According to the text on getting bytes from integers, which method is used to wrap the integer into a span?

-- Text --

══════════

I wouldn’t recommend using byte arrays to get bytes from integers stored in the stack. It produces an array that will be stored in the heap until the next GC clean up. I prefer using spans for these simple tasks.

So my solution is here to use MemoryMarshal.AsBytes<T>(ReadOnlySpan<T>). You don't need to worry about the endianness, about casting. You just read the method name and understand that this will return bytes from any type of span. You just wrap your integer into a span via MemoryMarshal.CreateReadOnlySpan<T>(T, Int32). Those bytes will be stored in the stack and terminated after leaving the scope.

══════════

-- Data segment --

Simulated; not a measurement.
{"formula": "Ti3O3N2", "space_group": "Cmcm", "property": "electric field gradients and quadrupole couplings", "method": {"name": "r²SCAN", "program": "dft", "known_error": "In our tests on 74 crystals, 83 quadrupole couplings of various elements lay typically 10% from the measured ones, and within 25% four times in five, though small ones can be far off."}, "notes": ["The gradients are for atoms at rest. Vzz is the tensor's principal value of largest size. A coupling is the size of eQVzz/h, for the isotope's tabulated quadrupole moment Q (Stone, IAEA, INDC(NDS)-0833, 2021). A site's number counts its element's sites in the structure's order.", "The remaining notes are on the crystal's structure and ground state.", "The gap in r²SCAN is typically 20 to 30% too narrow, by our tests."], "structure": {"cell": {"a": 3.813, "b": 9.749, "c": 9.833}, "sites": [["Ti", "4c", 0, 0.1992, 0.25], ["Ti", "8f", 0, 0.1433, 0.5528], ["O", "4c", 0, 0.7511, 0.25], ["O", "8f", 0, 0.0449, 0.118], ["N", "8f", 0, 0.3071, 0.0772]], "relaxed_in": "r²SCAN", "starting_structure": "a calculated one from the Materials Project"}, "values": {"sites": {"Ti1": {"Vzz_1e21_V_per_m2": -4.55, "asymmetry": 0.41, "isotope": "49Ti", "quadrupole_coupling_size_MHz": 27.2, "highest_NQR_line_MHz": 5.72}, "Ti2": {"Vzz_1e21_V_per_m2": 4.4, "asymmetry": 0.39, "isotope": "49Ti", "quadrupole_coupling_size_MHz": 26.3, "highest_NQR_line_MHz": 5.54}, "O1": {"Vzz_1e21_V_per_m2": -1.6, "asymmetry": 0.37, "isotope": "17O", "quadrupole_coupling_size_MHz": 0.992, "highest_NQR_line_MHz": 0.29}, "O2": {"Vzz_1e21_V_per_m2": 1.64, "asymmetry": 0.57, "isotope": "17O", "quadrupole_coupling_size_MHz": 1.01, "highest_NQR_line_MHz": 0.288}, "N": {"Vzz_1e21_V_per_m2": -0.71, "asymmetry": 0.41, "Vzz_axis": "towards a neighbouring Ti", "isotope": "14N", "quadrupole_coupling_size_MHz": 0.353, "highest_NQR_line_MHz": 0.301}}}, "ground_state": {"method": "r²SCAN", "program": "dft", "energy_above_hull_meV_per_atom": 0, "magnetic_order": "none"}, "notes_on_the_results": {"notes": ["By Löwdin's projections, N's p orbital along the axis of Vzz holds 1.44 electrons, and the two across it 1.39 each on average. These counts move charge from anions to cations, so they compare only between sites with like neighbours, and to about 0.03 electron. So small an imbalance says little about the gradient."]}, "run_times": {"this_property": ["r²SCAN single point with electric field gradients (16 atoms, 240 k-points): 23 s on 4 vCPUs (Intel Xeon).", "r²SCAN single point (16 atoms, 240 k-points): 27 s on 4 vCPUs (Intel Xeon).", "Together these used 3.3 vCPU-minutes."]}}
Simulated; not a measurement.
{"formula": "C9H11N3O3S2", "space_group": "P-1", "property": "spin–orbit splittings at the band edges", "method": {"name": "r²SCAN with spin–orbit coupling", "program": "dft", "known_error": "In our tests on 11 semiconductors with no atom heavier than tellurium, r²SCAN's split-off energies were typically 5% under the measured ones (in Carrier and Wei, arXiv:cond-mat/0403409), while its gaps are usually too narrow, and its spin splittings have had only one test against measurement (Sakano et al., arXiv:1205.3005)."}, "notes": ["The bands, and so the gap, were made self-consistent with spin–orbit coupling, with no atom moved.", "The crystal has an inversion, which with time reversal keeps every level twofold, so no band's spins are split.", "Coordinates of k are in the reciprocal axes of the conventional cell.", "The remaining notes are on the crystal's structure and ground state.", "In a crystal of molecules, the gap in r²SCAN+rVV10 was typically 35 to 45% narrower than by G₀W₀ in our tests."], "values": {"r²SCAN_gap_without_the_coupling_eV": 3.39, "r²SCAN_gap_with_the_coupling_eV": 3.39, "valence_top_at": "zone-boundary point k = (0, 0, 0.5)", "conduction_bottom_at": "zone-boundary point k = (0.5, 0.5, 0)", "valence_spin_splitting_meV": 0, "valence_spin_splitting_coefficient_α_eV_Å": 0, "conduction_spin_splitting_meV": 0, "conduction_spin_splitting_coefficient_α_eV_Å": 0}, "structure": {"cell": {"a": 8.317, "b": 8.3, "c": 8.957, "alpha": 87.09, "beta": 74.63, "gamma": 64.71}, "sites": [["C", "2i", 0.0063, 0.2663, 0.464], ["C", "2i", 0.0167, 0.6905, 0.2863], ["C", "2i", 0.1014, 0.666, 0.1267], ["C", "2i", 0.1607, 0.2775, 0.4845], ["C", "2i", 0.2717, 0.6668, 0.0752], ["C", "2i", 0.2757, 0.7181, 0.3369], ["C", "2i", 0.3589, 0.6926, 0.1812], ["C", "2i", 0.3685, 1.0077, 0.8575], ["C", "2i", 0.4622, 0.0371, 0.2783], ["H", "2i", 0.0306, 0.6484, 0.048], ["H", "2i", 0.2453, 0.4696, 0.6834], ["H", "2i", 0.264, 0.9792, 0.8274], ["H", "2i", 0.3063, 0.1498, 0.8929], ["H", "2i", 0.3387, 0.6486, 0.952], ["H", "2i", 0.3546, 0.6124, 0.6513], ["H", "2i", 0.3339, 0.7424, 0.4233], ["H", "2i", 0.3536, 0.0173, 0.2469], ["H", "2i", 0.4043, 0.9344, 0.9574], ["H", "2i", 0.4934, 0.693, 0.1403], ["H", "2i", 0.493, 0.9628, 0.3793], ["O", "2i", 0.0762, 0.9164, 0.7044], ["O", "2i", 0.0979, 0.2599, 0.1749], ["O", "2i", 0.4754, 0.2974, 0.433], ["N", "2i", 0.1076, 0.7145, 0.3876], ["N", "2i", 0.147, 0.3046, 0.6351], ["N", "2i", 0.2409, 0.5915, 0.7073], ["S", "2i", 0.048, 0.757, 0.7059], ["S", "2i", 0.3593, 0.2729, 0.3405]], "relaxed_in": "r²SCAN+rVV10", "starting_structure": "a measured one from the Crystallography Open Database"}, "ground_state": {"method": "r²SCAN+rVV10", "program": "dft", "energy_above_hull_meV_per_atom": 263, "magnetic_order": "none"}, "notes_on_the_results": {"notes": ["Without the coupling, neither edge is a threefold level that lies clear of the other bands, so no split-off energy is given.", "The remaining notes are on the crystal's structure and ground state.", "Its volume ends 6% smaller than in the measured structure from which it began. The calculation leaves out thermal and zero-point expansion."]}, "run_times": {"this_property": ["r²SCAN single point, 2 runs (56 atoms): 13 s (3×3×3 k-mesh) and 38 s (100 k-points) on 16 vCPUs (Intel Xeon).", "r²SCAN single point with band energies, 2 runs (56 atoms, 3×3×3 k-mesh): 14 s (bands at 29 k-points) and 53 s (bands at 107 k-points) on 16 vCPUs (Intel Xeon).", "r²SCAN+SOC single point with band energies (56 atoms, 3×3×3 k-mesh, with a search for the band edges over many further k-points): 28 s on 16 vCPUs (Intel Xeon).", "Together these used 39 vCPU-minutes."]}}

══════════

-- Finished task --
MemoryMarshal.CreateReadOnlySpan<T>(T, Int32)